Imagine: Waco to receive facelift

The rendering of Stratton Square Development is one example of the improvements planned for greater downtown Waco through the plan Imagine Waco. Stratton Square is vacant, but there are plans to transform it.  Courtesy Art
The rendering of Stratton Square Development is one example of the improvements planned for greater downtown
Waco through the plan Imagine Waco. Stratton Square is vacant, but there are plans to transform it.
Courtesy Art

By Kalli Damschen
Staff Writer

The Business Resource Center will hold four community meetings throughout Waco next week to gather insight about updates to Imagine Waco, the plan for development in greater downtown Waco.

The Imagine Waco Plan was adopted in 2010 and has since influenced a number of projects in the downtown area, including new bike lanes, the Hippodrome, Franklin Place, Dichotomy, Lula Jane’s, Muddle, Tinsley Place and Barnett’s Pub. Other projects are still ongoing.
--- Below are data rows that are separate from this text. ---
Calculations on an ultrathin sheet of Sc2O2ClBr [Pmm2] (2 ML) with r2SCAN+D3(BJ) yield a mh* (harmonic average over directions) of 1.146 m₀.
With MS-PBEl, we obtain for the barium magnesium gold silicide BaMg2AuSi [Fmm2] an average DOS within approximately ±0.4 eV of the Fermi level of 0.407 states/eV per atom.
With HSE, we obtain for Mg_In (next to 2 As and 2 P) in In5P2As2Sb [Cm] (1-in-15 replacement) a substitution energy E_sub of 0.05 eV.
Calculations on the (010) surface of magnesium hafnium zirconium nitride Mg2HfZr3N6 [C2/m] (slab thickness = 14.3 Å) with GGA-PBEsol yield a WF of 2.81 eV.
With r²SCAN, we obtain for Cu2Sn3Pb [Pn-3m] an incompressibility of 69 GPa.
Calculations on the Ca-Mg-Y compound CaMg6Y [P4/mmm] with r²SCAN yield an a-axis length of 6.703 Å and a length of lattice vector c of 4.649 Å.
Calculations on MgSnP2O8 [C2/m] with HSE yield an absorption edge at α = 10 μm⁻¹ of 6.578 eV, a reflectance R at λ = 589 nm of 6.052 %, a n(589 nm) of 1.653, an extinction coefficient k at 589 nm of 0.000, a n(193 nm) of 1.955 and an extinction coefficient k at 193 nm of 0.081.
With HSE06+D3(BJ), we obtain for Ti substituting for Bi (next to 6 Te) in Bi2Sb4Se3Te6 [P3m1] (1 in 6) (remark: doubtful: it includes the strain energy of another functional's geometry) a substitution energy E_sub of -1.13 eV.
Calculations on neutral V_Ba in barium aluminum tin hydride BaAlSnH [P3m1] (36-atom host supercell) with TASK (remark: doubtful: the moment doesn't fit the electron count, so bands are partly filled on this k-mesh) yield a total magnetic moment per cell of 1.5 Bohr magnetons and a maximum local spin moment of 0.164 Bohr magnetons.
With HSE, we obtain for the (001) surface of zirconium nickel germanide ZrNiGe [P4/nmm] (slab thickness = 12.8 Å) a WF of 3.13 eV.
With DD-RSH-CAM, we obtain for neutral H_i in Cs5HF4 [I4/m] (30-atom host supercell) a computed E_LUMO − E_HOMO of 3.271 eV, a total magnetic moment per cell of 1 Bohr magnetons and a maximum local spin moment of 0.035 Bohr magnetons.
Calculations on the Rh-Sn compound Rh3Sn [P63/mmc] with LDA yield an average DOS within approximately ±0.4 eV of the Fermi level of 0.923 states/eV per atom.
With MACE-MPA-0 (machine-learned potential), we obtain for Ta2MoSi2 [P4/mbm] (remark: without LO-TO splitting) a highest optical phonon frequency at Γ of 433 cm-1.
Calculations on Ba2CuAsO [P21/m] with r2SCAN+rVV10 yield a mh* (harmonic average over directions) of 0.420 m₀.
With LDA, we obtain for the Mn-Ga-Al compound MnGa4Al [I4/mcm] an average DOS within approximately ±0.4 eV of the Fermi level of 0.674 states/eV per atom, a spin polarization ratio near the Fermi energy of -5.05 % and a maximum local spin moment of 1.034 Bohr magnetons.
With GGA-PBEsol, we obtain for Sn substituting for As in Tl3AsS3 [R3m] (under +1.6% of biaxial strain in the (0001) plane, 1 in 4) a total magnetic moment per cell of 0.999 Bohr magnetons and a maximum local spin moment of 0.200 Bohr magnetons.
With BEEF-vdW, we obtain for neutral Ga_B in lanthanum nickel gallium boride LaNi3GaB [P-31m] (36-atom host supercell) an average DOS within approximately ±0.4 eV of the Fermi level of 0.644 states/eV per atom.
With BLYP, we obtain for a (110)-oriented film of Nb-Rh-Al compound NbRhAl2 (roughly 8 angstroms thick, using the ordered phase's crystallographic axes, outermost aluminum atoms replaced by cobalt) an average DOS within approximately ±0.2 eV of the Fermi level of 1.101 states/eV per atom, a spin polarization ratio near the Fermi energy of -4.97 % and a maximum local spin moment of 0.315 Bohr magnetons.
With WC, we obtain for the Fe-Co-Pt-Ni compound Fe2Co3PtNi2 [Cmmm] an average DOS within approximately ±0.4 eV of the Fermi level of 0.922 states/eV per atom, a spin polarization ratio near the Fermi energy of -46.15 % and a maximum local spin moment of 2.797 Bohr magnetons.
Calculations on the (100) surface of Ti-Ta-W-Mo compound TiTa2W2Mo4 [C2/m] (slab thickness = 19.2 Å) with vdW-DF (remark: doubtful: it includes the strain energy of another functional's geometry) yield a γ_surf of 3.01 J m-2.
With GGA-PBEsol, we obtain for the Hf-Pt-Ni compound Hf2Pt3Ni3 [Pmmm] a computed band gap Eg of 0.00 eV.
With GGA-PBEsol, we obtain for the (010) surface of tungsten chromium oxide WCrO4 [Cmmm] (slab thickness = 10.0 Å) (remark: not the ground state) a γ_surf of 0.91 J m-2.
Calculations on the (100) surface of Pt-Au-Cu-In compound PtAuCuIn [I-4m2] (slab thickness = 9.9 Å) with r2SCAN+SOC yield a WF of 4.42 eV.
Calculations on the (100) surface of Na4OI2 [I4/mmm] (slab thickness = 11.6 Å) with HISS (remark: doubtful: it includes the strain energy of another functional's geometry) yield a γ_surf of 0.28 J m-2.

One of these ongoing projects is the Stratton Building, which is in the early stages of its transformation from a vacant building to a downtown arts and dining center.

“The goal of the Imagine Waco Plan is to put into clear and actionable terms the collective vision of the community for its downtown,” said Business Resource Center Executive Director Megan Henderson.

Because the majority of the projects are still ongoing, Henderson said it may seem like little progress has been made.

“I know it can seem like all we do is plan,” said Willard Still, president of the Business Resource Center. “Every time we turn around we’re studying something else, and it’s not always clear how those plans are implemented. That’s why it’s important for the community to know how deeply their feedback, as reflected in the Imagine Waco Plan, has made its way into the decisions of public and private sector entities – and into the landscape of downtown buildings, businesses and public spaces.”

Fort Worth graduate student Preston Rucker is an intern at the Business Resource Center through the Baylor School of Social Work. Rucker also points out that the Imagine Waco Plan has been useful throughout the past five years.

“The plan isn’t something that was developed in 2010 and just sat on a shelf somewhere,” Rucker said. “ It’s a plan that has been actively used. Some of that work has been unseen, behind-the-scenes, involved in policy. Other times it’s been very proactive in saying these are the stated goals we have in mind.”

The community meetings next week will allow the Business Resource Center to gain input from the community about updates to the Imagine Waco Plan.

“Now that we’ve had nearly 70 percent of those action plans in either a completion phase or in some sort of a work phase, it’s time to update that plan again,” Rucker said.

Rucker said the Business Resource Center is “a nonprofit organization that works to provide catalytic projects that develop downtown Waco.”

The first meeting will be at 6 p.m. Monday at the Jubilee Theatre. Tuesday’s meeting will be held at 6 p.m. at the Cen-Tex Hispanic Chamber of Commerce. The third meeting will be at 10 a.m. Wednesday at the Greater Waco Chamber of Commerce, and the final meeting will be at 6 p.m. Thursday at the Eastern Waco Development Corporation.

“We really need the community’s input to continue the movement of revitalization,” said Business Resource Center Main Street Manager LaRaine DuPuy, “and we want to make sure that the community is involved because they live here, they work here, they play here. It’s crucial that they are involved with the future development.”